Lauren Maunus '19 is a Social Innovation Fellow, pursuing a venture designed to connect low-income communities with fresh, accessible local food.
I am sitting here in Logan International Airport staring at the clock move slowly as my time of departure continues to be pushed back. Unlike the travelers surrounding me, I am delighted that the flight is delayed because it gives me extra time on Wi-Fi to complete my assignment before the rapidly approaching deadline. I do not typically save assignments until hours before, but I have tried for the past week to gather my thoughts and reflections to distill my experiences from the summer into a narrative and have been stuck. But now, sitting in the the airport, with a bit of distance from the summer, it came to me…

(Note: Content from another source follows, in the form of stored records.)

Within ML-DFT-r2SCAN, ordered MgHf$_{0.75}$Ti$_{0.25}$O$_{3}$ (P1) (remark: without LO-TO splitting) is found to have a highest zone-center phonon frequency of 752 cm⁻¹. Within ML-DFT-r2SCAN, ordered In$_{0.25}$Al$_{0.75}$S (P6$_{3}$/mmc) (remark: without LO-TO splitting) is found to have a highest zone-center phonon frequency of 509 cm⁻¹. Within ML-DFT-HSE06, Ge$_{7}$O$_{29}$Pb$_{14}$Sn (Fm-3m) (remark: without LO-TO splitting) is found to have a highest zone-center phonon frequency of 815 cm⁻¹. CoGeO$_{8}$P$_{2}$ (C2/m) was studied in ML-DFT-r2SCAN (remark: without LO-TO splitting), where its highest zone-center phonon frequency equals 1210 cm⁻¹. Ba2CrNbS6 (C2/m) was studied in ML-DFT-r2SCAN (remark: without LO-TO splitting), where its highest zone-center phonon frequency equals 408 cm⁻¹. Within ML-r2SCAN+U, AuCoMg$_{4}$O$_{10}$Tl$_{2}$ (P-1) (remark: without LO-TO splitting) is found to have a highest zone-center phonon frequency of 655 cm⁻¹. Within ML-DFT-r2SCAN, Cs2B2O5 (Cmcm) (remark: without LO-TO splitting) is found to have a highest zone-center phonon frequency of 1510 cm⁻¹. Within ML-r2SCAN+rVV10, I$_{8}$O$_{39}$Sn$_{5}$Ti$_{6}$ (R-3c) (remark: without LO-TO splitting) is found to have a highest zone-center phonon frequency of 866 cm⁻¹. BaRh2Si2 (P4/mmm) was studied in ML-DFT-r2SCAN (remark: without LO-TO splitting), where its highest zone-center phonon frequency equals 381 cm⁻¹. ordered MnAg$_{2}$Sn$_{0.5}$Ge$_{0.5}$Se$_{4}$ (Cm) was studied in ML-DFT-r2SCAN (remark: without LO-TO splitting), where its highest zone-center phonon frequency equals 270 cm⁻¹. Within ML-DFT-r2SCAN, MoO$_{5}$Sr$_{2}$ (P1) (remark: without LO-TO splitting) is found to have a highest zone-center phonon frequency of 900 cm⁻¹. GeOsSe (P2$_{1}$/c) was studied in ML-DFT-r2SCAN (remark: without LO-TO splitting), where its highest zone-center phonon frequency equals 308 cm⁻¹. As$_{2}$Co$_{3}$Mg$_{3}$S$_{8}$Zn$_{3}$ (R-3m) was studied in ML-r2SCAN+U+rVV10 (remark: without LO-TO splitting), where its highest zone-center phonon frequency equals 398 cm⁻¹. BaO$_{6}$Te$_{2}$ (C2/m) was studied in ML-r2SCANh (remark: without LO-TO splitting), where its highest zone-center phonon frequency equals 759 cm⁻¹. As$_{2}$GeS$_{4}$ (R-3m) was studied in ML-r2SCAN+rVV10 (remark: without LO-TO splitting), where its highest zone-center phonon frequency equals 326 cm⁻¹. Sr2BPt3O5N3 (R3) was studied in ML-DFT-HSE06 (remark: without LO-TO splitting), where its highest zone-center phonon frequency equals 1428 cm⁻¹. Within ML-r2SCAN+rVV10, BeHgSe$_{2}$ (Pmc2$_{1}$) (remark: without LO-TO splitting) is found to have a highest zone-center phonon frequency of 518 cm⁻¹. Y3PaO7 (Pmna) was studied in ML-DFT-r2SCAN (remark: without LO-TO splitting), where its highest zone-center phonon frequency equals 728 cm⁻¹. Within ML-r2SCAN+rVV10, ordered K$_{2}$Sb$_{0.375}$As$_{0.25}$P$_{0.375}$Au (C2/m) (remark: without LO-TO splitting) is found to have a highest zone-center phonon frequency of 306 cm⁻¹. HgBeTe₂ (I-42d) was studied in ML-r2SCANh (remark: without LO-TO splitting), where its highest zone-center phonon frequency equals 448 cm⁻¹. Ba$_{4}$GeMn$_{8}$O$_{27}$Sr$_{5}$ (R-3m) was studied in ML-DFT-r2SCAN (remark: without LO-TO splitting), where its highest zone-center phonon frequency equals 782 cm⁻¹. Within ML-r2SCAN+rVV10, F$_{6}$HgPt (C2/m) (remark: without LO-TO splitting) is found to have a highest zone-center phonon frequency of 624 cm⁻¹. Al$_{3}$O$_{6}$V (R-3) was studied in ML-r2SCAN+U (remark: without LO-TO splitting), where its highest zone-center phonon frequency equals 803 cm⁻¹. gadolinium titanium tantalate (I-4) was studied in ML-DFT-r2SCAN (remark: without LO-TO splitting), where its highest zone-center phonon frequency equals 813 cm⁻¹. zinc selenite (Pbca) was studied in ML-DFT-r2SCAN (remark: without LO-TO splitting), where its highest zone-center phonon frequency equals 855 cm⁻¹. CrCuF$_{6}$ (R-3) was studied in ML-DFT-r2SCAN (remark: without LO-TO splitting), where its highest zone-center phonon frequency equals 570 cm⁻¹. Ag5(AsO4)Cr (P4/nmm) was studied in ML-DFT-r2SCAN (remark: without LO-TO splitting), where its highest zone-center phonon frequency equals 782 cm⁻¹. Within ML-DFT-r2SCAN, Au$_{2}$CaO$_{4}$ (I4$_{1}$/a) (remark: without LO-TO splitting) is found to have a highest zone-center phonon frequency of 638 cm⁻¹. Within ML-DFT-r2SCAN, GdO$_{6}$SbTi (P4$_{2}$nm) (remark: without LO-TO splitting) is found to have a highest zone-center phonon frequency of 775 cm⁻¹. Zn3Sb2P4 (P2) was studied in ML-r2SCAN+rVV10 (remark: without LO-TO splitting), where its highest zone-center phonon frequency equals 380 cm⁻¹. Within ML-DFT-r2SCAN, In$_{6}$S$_{14}$SiSnZn (P-1) (remark: without LO-TO splitting) is found to have a highest zone-center phonon frequency of 492 cm⁻¹. ordered Mg$_{0.5}$Cd$_{0.5}$GeAs$_{2}$ (I-4) was studied in ML-r2SCANh (remark: without LO-TO splitting), where its highest zone-center phonon frequency equals 304 cm⁻¹.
According to ML-DD-RSH-CAM, a zinc-site vacancy in ordered Sr2ZnTe0.5Se0.5S2 (space group P1) (remark: further charges may be stable) has a transition level above valence band (0/-1) of 1.0 eV.
According to ML-r2SCAN+rVV10, a BiTaO4(010)/RbO(011) stack (remark: this method failed a lab check) has a work of separation of 0.8 J/m².
At the ML-r²SCAN level, the Y_Zn + Zn_Y antisite pair in Zn4InYO7 (space group P63/mmc) (charge: 0) shows an energy to exchange two nearby atoms of 1.0 eV.
According to ML-r²SCAN, Fe2Ni3Pt5 (space group C2/m) has an estimated band gap of 0.0 eV.
At the ML-r2SCAN+rVV10 with HSE06 band edges level, Fm-3m SrCl2(110) on Pm-3m BaSnO3(100) shows a valence offset (film less substrate) of -0.2 eV.
At the ML-HSE level, NaIn3Se4 (space group Pm-3n) shows an estimated band gap of 0.0 eV.
At the ML-r2SCAN+U level, Ni6PtO8 (space group P-1) shows a shear modulus of 88 GPa.
According to ML-r²SCAN, amorphous SiO2/HfO2 with an oxide layer of 75% Na and 25% V (remark: a learned potential made the glass; this method failed a lab check; the HfO2 is largely crystalline) has a threshold shift of -1.34 V.
According to ML-HSE, a (0001)-oriented CaZnGe2O7 surface (space group P-3) (from the bulk band edges) has an ionization potential of 7.9 eV.
At the ML model of a learned potential level, amorphous Si18.7Al14.1Sr5.3O57.5N4.3 shows a density of 2.8 g/cm³.
According to ML-r2SCAN with hybrid band edges, an a-Hf0.6Y0.4O1.54N0.17/Ge stack (remark: a learned potential made the glass; this method failed a lab check) has an electron barrier of 2.4 eV.
According to ML-r²SCAN, LiAlCr4S8 (space group F-43m) has an electron effective mass of 0.6 m_e.
According to ML-r2SCAN+rVV10, a (001)-oriented La4PTe2S surface (space group P2/m) has a work function of 4.2 eV.
At the ML-r²SCAN level, amorphous Y29.7Hf10.4O48.5N11.4 (remark: a learned potential made the glass) shows a static dielectric constant of 20.
At the ML-r²SCAN level, Y4GeS2 (space group Cmmm) shows a shear modulus of 41 GPa.
According to ML-r2SCAN+rVV10, ordered RbBr0.8Cl0.2 (space group I4/mmm) (remark: without LO-TO splitting) has a highest zone-center phonon of 150 cm-1.
According to ML-r2SCAN+rVV10, a Ta2C(10-10)/Y3Ge5(001) stack (remark: this method failed a lab check) has a work of separation of 3.9 J/m².
According to ML-r²SCAN, Ho7LuSc8O24 (space group Pmm2) (remark: without LO-TO splitting) has a highest zone-center phonon of 686 cm-1.
At the ML-r2SCAN+rVV10 with HSE06 band edges level, Mg4Nb2O9(0001)/SrGa4O7(100) shows a valence offset (film less substrate) of -0.6 eV.
According to ML-r²SCAN, the amorphous SiO2/HfO2 interface modified by an oxide layer of 50 at.% Nd and 50 at.% Pm on a cation basis (remark: a learned potential made the glass; this method failed a lab check; the HfO2 is largely crystalline) has a threshold shift of -0.58 V.
According to ML-r2SCAN+D4, Ba4MnZn3Ni2Pt4 (space group Pmm2) has a formation energy of -0.5 eV/atom.
At the ML-r2SCAN with hybrid band edges level, an a-Ti0.9Mg0.1O1.9/4H-SiC stack (remark: a learned potential made the glass; this method failed a lab check) shows an electron barrier of -0.4 eV.
At the ML-r2SCAN+rVV10 level, Ga2AlSb3 (space group I-4m2) shows a mean lattice thermal conductivity with one isotope of each element at 300 K by the Boltzmann equation in r2SCAN of 36 W/(m K).
At the ML-RPBE level, the (310) surface of Ta2H3 (space group Pn-3m) shows an adsorption energy of S by RPBE of -2.2 eV.
At the ML-r2SCAN with HSE06 band edges level, AlGaN2(000-1) contacted by Nb3Te4 (remark: this method failed a lab check) shows an electron barrier of 2.3 eV.
According to an ML model of a dielectric-dependent hybrid + SOC, the junction between Ba0.5Pb0.5ZrO3 and YLuO3, (001) orientation, at the in-plane lattice constant of Y0.5Bi0.5ScO3 (remark: this method failed a lab check) has a hole barrier from the first layer into the second of 0.0 eV.
At the ML-r²SCAN level, Ti2PdPtGa2 (space group P-6m2) shows a plasma frequency of 3.5 eV.
According to ML-r2SCAN+rVV10, Ca3MoO6 (space group R-3) (remark: without LO-TO splitting) has a highest zone-center phonon of 785 cm-1.
According to ML-r²SCAN, ThRu2Be2 (space group Fddd) has a plasma frequency of 2.9 eV.
According to ML-r2SCAN+U, CsFe3V2O10 (space group R3) has a hole mass of 7 m_e.
At the ML-r2SCAN+rVV10 level, ordered Li0.25Rb0.75Sb (space group P2/c) shows a shear modulus of 8 GPa.
At the ML-r²SCAN level, La5CdCo2Re3P2O23 (space group C2/c) shows a mean linear thermal expansion at 300 K of 7 ppm/K.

Predictions of a model fitted to DFT for materials that may not exist (not simulated directly).

crystal & method & remark & result \\
\hline
amorphous La68Si23Ti9 oxide & ML-HSE & a learned potential made the glass & predicted bandgap with tail states 5.05 eV \\
Ga–Ge–Te–S glass (12 at.% Ga, 7 at.% Ge, 29 at.% Te and 52 at.% S) & ML-HSE & a learned potential made the glass & predicted Eg excluding tail states 1.64 eV \\
Ge–As–Te–S glass (21 at.% Ge, 38 at.% As, 29 at.% Te and 12 at.% S) & ML-HSE & a learned potential made the glass & predicted Eg excluding tail states 1.54 eV \\
Ta0.44Si0.36Y0.2Ox glass & ML-r²SCAN & a learned potential made the glass & predicted bandgap with tail states 3.93 eV \\
amorphous Si79La21 oxynitride with 17% N & ML-HSE & a learned potential made the glass & predicted bandgap with tail states 4.75 eV \\
Ga–Ge–As–Se glass (4 at.% Ga, 19 at.% Ge, 20 at.% As and 57 at.% Se) & ML-r²SCAN+D3 & a learned potential made the glass & predicted Eg excluding tail states 1.65 eV \\
Ge0.53Al0.47Ox glass & ML-r²SCAN & a learned potential made the glass & predicted bandgap with tail states 3.66 eV \\
amorphous Sb87Y13 oxide & ML-HSE & a learned potential made the glass & predicted bandgap with tail states 3.55 eV \\
Al-Si-O-N glass (cation ratio Al:Si = 61:39, N/(N+O) = 0.05) & ML-HSE & a learned potential made the glass & predicted bandgap with tail states 4.95 eV \\
Si-Ti-Al-O-N glass (cation ratio Si:Ti:Al = 72:16:12, N/(N+O) = 0.22) & ML-HSE & a learned potential made the glass & predicted bandgap with tail states 3.30 eV \\
Y-Si-O-N glass (cation ratio Y:Si = 74:26, N/(N+O) = 0.29) & ML-HSE & a learned potential made the glass & predicted bandgap with tail states 3.89 eV \\
Ge–Te–Se glass (14 at.% Ge, 37 at.% Te and 49 at.% Se) & ML-HSE & a learned potential made the glass & predicted Eg excluding tail states 1.69 eV \\
Sb–S glass (65 at.% Sb and 35 at.% S) & ML-HSE & a learned potential made the glass & predicted Eg excluding tail states 1.42 eV \\
Si–Te–Se glass (11 at.% Si, 79 at.% Te and 10 at.% Se) & ML-HSE & a learned potential made the glass & predicted Eg excluding tail states 1.36 eV \\
Si–As–Se glass (39 at.% Si, 11 at.% As and 50 at.% Se) & ML-HSE & a learned potential made the glass & predicted Eg excluding tail states 2.54 eV \\
MgScOx glass (Mg:Sc = 85:15) & ML-r²SCAN & a learned potential made the glass & predicted bandgap with tail states 3.48 eV \\
Al0.68Si0.23Ti0.09Ox glass & ML-HSE & a learned potential made the glass & predicted bandgap with tail states 4.54 eV \\
Si–As–Te glass (13 at.% Si, 51 at.% As and 36 at.% Te) & ML-HSE & a learned potential made the glass & predicted Eg excluding tail states 1.56 eV \\
Si0.53Ta0.47Ox glass & ML-r²SCAN & a learned potential made the glass & predicted bandgap with tail states 4.01 eV \\
amorphous Si58Sc42 oxide & ML-HSE & a learned potential made the glass & predicted bandgap with tail states 5.59 eV \\
amorphous Al80Mg9Ta6Si5 oxide & ML-HSE & a learned potential made the glass & predicted bandgap with tail states 5.23 eV \\
SiLaOx glass (Si:La = 84:16) & ML-HSE & a learned potential made the glass & predicted bandgap with tail states 5.88 eV \\
amorphous La50Si37Mg13 oxynitride with 25% N & ML-r²SCAN & a learned potential made the glass & predicted bandgap with tail states 3.12 eV \\
Y0.71Si0.15Ba0.14Ox glass & ML-HSE & a learned potential made the glass & predicted bandgap with tail states 4.94 eV \\
Ga–Sb–S glass (9 at.% Ga, 31 at.% Sb and 60 at.% S) & ML-r²SCAN+D3 & a learned potential made the glass & predicted Eg excluding tail states 1.73 eV \\
Ga–As–Sb–Se glass (27 at.% Ga, 12 at.% As, 22 at.% Sb and 39 at.% Se) & ML-r²SCAN+D3 & a learned potential made the glass & predicted Eg excluding tail states 1.50 eV \\
Ge–Si–As–S glass (5 at.% Ge, 10 at.% Si, 21 at.% As and 64 at.% S) & ML-HSE & a learned potential made the glass & predicted Eg excluding tail states 3.05 eV \\
Al0.53Si0.32Mg0.15Ox glass & ML-r²SCAN & a learned potential made the glass & predicted bandgap with tail states 4.25 eV \\
amorphous Si64Al31Ti5 oxide & ML-r²SCAN & a learned potential made the glass & predicted bandgap with tail states 3.40 eV \\
Mg0.66Al0.26Sc0.08Ox glass & ML-r²SCAN & a learned potential made the glass & predicted bandgap with tail states 3.59 eV \\
amorphous As28Se64Te8 & ML-r²SCAN+D3 & a learned potential made the glass & predicted Eg excluding tail states 1.51 eV \\
amorphous Ge94Ti6 oxide & ML-r²SCAN & a learned potential made the glass & predicted bandgap with tail states 3.80 eV \\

The last time I sat in this airport was on my way to Zurich, Switzerland for the Thought for Food Global Summit. I was deep in the weeds of spring semester, feeling an intense pressure to perform and live up to a high self-constructed standard of achievement. I dove into freshman year with the goal to create something of my own and leave a positive mark on campus and in the community. I knew that I was passionate about environmental sustainability and food justice, but did not know exactly how I envisioned addressing these broad issues. Almost spontaneously, I brainstormed some business ideas and compiled an application for the Social Innovation Fellowship.
Throughout the semester in the Fellowship, I felt wary about my intentions of starting a venture and lacked confidence in my ideas and place in the Fellowship cohort. Despite this underlying hesitation, I pushed through, motivated by the drive to solve problems in current systems. I applied for Thought for Food, a global challenge for college students to generate innovative projects on how to feed 9 billion people by 2050.
During the summit in Zurich, my confusions about social entrepreneurship as a means of creating systemic change were exacerbated. The conference was sponsored by multinational bio-tech companies with specific agendas about how to cultivate the next generation to create more technologies as a means of feeding an increasing global population. Rather than focus on how to bolster the current efforts of communities to produce and distribute food, we discussed solely how to increase food production and improve the lives of individuals in underdeveloped countries through technology. Many of the attendees and facilitators had backgrounds in business and economics rather than in environmental science, history, anthropology, or other disciplines that focus on the fundamental issues underlying the disparity in availability and access to natural resources. There was limited discussion of how to work with the natural processes of the Earth and with the traditions and values of various communities. Feeling even more disillusioned, I returned to campus to finish out the semester in the Fellowship and prepare for the upcoming summer in which I was supposed to work on starting a venture.
After spring semester concluded, I went home for a few weeks to reflect on the year and plan for the summer. It was not until I had some distance (both time and physical distance) from campus that I realized that I was overwhelmed by an intense self-induced pressure and that my drive to create a venture was overshadowing my goals of being an engaged global citizen and engendering change in our food system. So, instead of coming back to campus with a set agenda to start a project of my own, I decided to consciously take a step back and learn from people who were already doing work in the community, listening to their stories and needs and asking how we could work together to improve their operations. I attended numerous conferences and community meetings, volunteered on farms and at various organizations, met with leaders of different food initiatives, and talked with many community members about their food cultures and experiences.
I concluded my summer by attending the Northeast Organic Farming Association Summer Conference, which focused on agro-ecology and using traditional knowledge and the natural processes of the Earth as foundations for all innovation. Listening to farmers talk about the power of regenerative agriculture to sequester carbon and reverse climate change while providing nourishment to people reinforced my goal of innovating within current systems rather than creating new ones.
I spent this summer attempting to more deeply understand my relationship with social innovation and change-making. Although this summer is closing, a new phase of my work is just beginning. I feel rejuvenated and energized to further my involvement in shaping a just food system for all people, animals, and the planet while respecting both my personal needs as well as those of the community.